Use the call transcript below to answer these short questions.
(a) What number is given for the ramp-up?
(b) Besides producers, who has been showing increasing interest, and what do they want to participate in?
(c) Which firm is Robert Catellier with?

EXERCISE TEXT:
━━━━━━━━━━━━━━━━━━━━
Really it does come down to our, you know, we've been able to prove out that we can move these volumes consistently, and we see a robust demand going forward. You know, this ramp-up of the 110,000, it's allowing us to identify some of the issues and opportunities that we can address, you know, that with clarity and to fix as we push this envelope. Clearly, we're seeing robust demand and while we think, you know, profitably keep it in and around these levels going forward. Again, those will fluctuate. The key driver is to prove out that we can move that level of capacity. I'm really pleased at the value created as a result.
Excellent. A follow-up question there is that, you know, we have seen volumes increase, but the amount of long-term contracts at the facility has been, you know, a little stagnant. What has the tone been regarding your conversations on contracts with producers? Are they just trying to figure out what the world looks like just given the commodity price environment? You know, once there's a better impact or an estimated impact of what Heartland does to the propane market, you know, could you see contracting discussions accelerate maybe towards the end of the year into 2023 for long-term contracts?
I think, yeah. The answer is yes. I mean, look, the recent strength in the fundamentals and the improving commodity price has certainly been working out in our favor in terms of supporting these conversations. You know, we recently have been seeing increasing interest, you know, not only from producers, Robert, but aggregators who wanna participate in the upside of having direct access to Asian pricing.
In the demand side, as customers in Asia look to reach back into the basin and then secure supply. Again, we're having, you know, strengthening fundamentals, strong conversations, and de-risking the midstream and energy export remains a top priority for us. I would just comment that, yeah, the conversations remain constructive, and it's a top priority.
Excellent. Thank you.
Your next question comes from Robert Catellier with CIBC Capital Markets. Please go ahead.
━━━━━━━━━━━━━━━━━━━━
STUDY MATERIAL:
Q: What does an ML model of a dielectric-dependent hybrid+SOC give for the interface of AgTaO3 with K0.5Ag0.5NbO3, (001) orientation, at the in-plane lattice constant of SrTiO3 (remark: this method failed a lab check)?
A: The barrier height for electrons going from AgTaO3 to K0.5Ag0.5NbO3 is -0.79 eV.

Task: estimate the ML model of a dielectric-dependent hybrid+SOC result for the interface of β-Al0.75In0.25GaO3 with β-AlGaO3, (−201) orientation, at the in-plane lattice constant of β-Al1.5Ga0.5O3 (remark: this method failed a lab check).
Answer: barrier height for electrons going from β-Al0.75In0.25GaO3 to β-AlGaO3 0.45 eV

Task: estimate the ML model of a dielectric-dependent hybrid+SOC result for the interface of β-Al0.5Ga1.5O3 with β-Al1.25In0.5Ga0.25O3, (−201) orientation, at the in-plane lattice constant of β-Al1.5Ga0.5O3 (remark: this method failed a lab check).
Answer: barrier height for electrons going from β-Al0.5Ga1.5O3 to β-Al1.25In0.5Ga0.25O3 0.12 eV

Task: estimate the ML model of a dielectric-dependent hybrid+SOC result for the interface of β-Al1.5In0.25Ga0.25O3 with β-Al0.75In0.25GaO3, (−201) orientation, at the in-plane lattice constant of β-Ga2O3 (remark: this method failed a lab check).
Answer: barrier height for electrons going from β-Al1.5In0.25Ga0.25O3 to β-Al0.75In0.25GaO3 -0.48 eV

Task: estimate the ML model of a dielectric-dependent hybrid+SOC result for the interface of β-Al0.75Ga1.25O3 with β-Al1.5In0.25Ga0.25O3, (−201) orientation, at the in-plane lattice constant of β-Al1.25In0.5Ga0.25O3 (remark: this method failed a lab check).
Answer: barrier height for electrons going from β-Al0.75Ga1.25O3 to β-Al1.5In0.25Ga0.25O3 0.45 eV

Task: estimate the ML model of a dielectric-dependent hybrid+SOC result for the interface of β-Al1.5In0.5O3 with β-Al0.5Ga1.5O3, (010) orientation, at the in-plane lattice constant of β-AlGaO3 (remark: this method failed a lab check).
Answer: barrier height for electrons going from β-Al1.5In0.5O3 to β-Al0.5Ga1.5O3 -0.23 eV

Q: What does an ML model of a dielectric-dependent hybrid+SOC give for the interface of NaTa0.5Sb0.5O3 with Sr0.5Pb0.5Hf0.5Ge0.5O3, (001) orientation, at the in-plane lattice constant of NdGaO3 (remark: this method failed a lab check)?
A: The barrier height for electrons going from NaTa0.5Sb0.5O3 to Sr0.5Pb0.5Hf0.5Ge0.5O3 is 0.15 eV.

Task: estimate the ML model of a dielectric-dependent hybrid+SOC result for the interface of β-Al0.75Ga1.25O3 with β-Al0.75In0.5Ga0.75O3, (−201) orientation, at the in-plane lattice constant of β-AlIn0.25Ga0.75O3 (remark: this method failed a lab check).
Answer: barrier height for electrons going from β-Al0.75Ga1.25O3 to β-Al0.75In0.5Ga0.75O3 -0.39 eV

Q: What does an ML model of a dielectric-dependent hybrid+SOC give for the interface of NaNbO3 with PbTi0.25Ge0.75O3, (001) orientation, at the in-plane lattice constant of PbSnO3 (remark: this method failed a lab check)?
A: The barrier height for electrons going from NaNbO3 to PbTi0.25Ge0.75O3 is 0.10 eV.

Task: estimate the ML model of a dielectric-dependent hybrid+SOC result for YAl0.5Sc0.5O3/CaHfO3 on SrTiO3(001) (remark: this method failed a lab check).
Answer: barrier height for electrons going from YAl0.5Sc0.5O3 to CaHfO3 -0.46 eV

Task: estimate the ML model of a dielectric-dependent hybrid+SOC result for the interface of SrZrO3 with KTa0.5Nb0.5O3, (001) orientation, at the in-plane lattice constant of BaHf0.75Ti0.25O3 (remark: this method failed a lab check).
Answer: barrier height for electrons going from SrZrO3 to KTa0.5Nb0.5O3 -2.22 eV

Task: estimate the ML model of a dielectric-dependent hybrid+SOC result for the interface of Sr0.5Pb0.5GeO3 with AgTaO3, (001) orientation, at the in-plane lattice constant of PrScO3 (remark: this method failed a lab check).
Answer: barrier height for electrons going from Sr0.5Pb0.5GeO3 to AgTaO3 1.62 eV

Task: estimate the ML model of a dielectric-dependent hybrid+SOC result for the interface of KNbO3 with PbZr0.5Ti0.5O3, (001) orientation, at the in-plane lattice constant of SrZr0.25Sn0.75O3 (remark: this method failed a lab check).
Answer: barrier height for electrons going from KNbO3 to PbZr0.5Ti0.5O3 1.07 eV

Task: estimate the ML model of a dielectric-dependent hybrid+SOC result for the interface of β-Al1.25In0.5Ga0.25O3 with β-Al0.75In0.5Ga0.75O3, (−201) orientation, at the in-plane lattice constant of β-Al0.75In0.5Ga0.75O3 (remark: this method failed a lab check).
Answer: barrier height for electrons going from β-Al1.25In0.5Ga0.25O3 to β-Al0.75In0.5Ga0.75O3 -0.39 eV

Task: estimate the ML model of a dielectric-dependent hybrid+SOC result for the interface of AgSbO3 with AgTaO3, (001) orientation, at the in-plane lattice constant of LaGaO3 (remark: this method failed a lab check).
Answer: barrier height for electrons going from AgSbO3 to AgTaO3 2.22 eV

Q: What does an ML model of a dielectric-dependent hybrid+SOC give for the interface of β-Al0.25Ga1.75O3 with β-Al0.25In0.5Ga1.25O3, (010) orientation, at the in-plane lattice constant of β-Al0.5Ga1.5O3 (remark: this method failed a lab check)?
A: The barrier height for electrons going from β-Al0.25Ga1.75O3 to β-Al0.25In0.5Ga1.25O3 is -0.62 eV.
━━━━━━━━━━━━━━━━━━━━
YOUR SOLUTION:
(a) 110,000
(b) Aggregators, who want to participate in the upside of having direct access to Asian pricing
(c) CIBC Capital Markets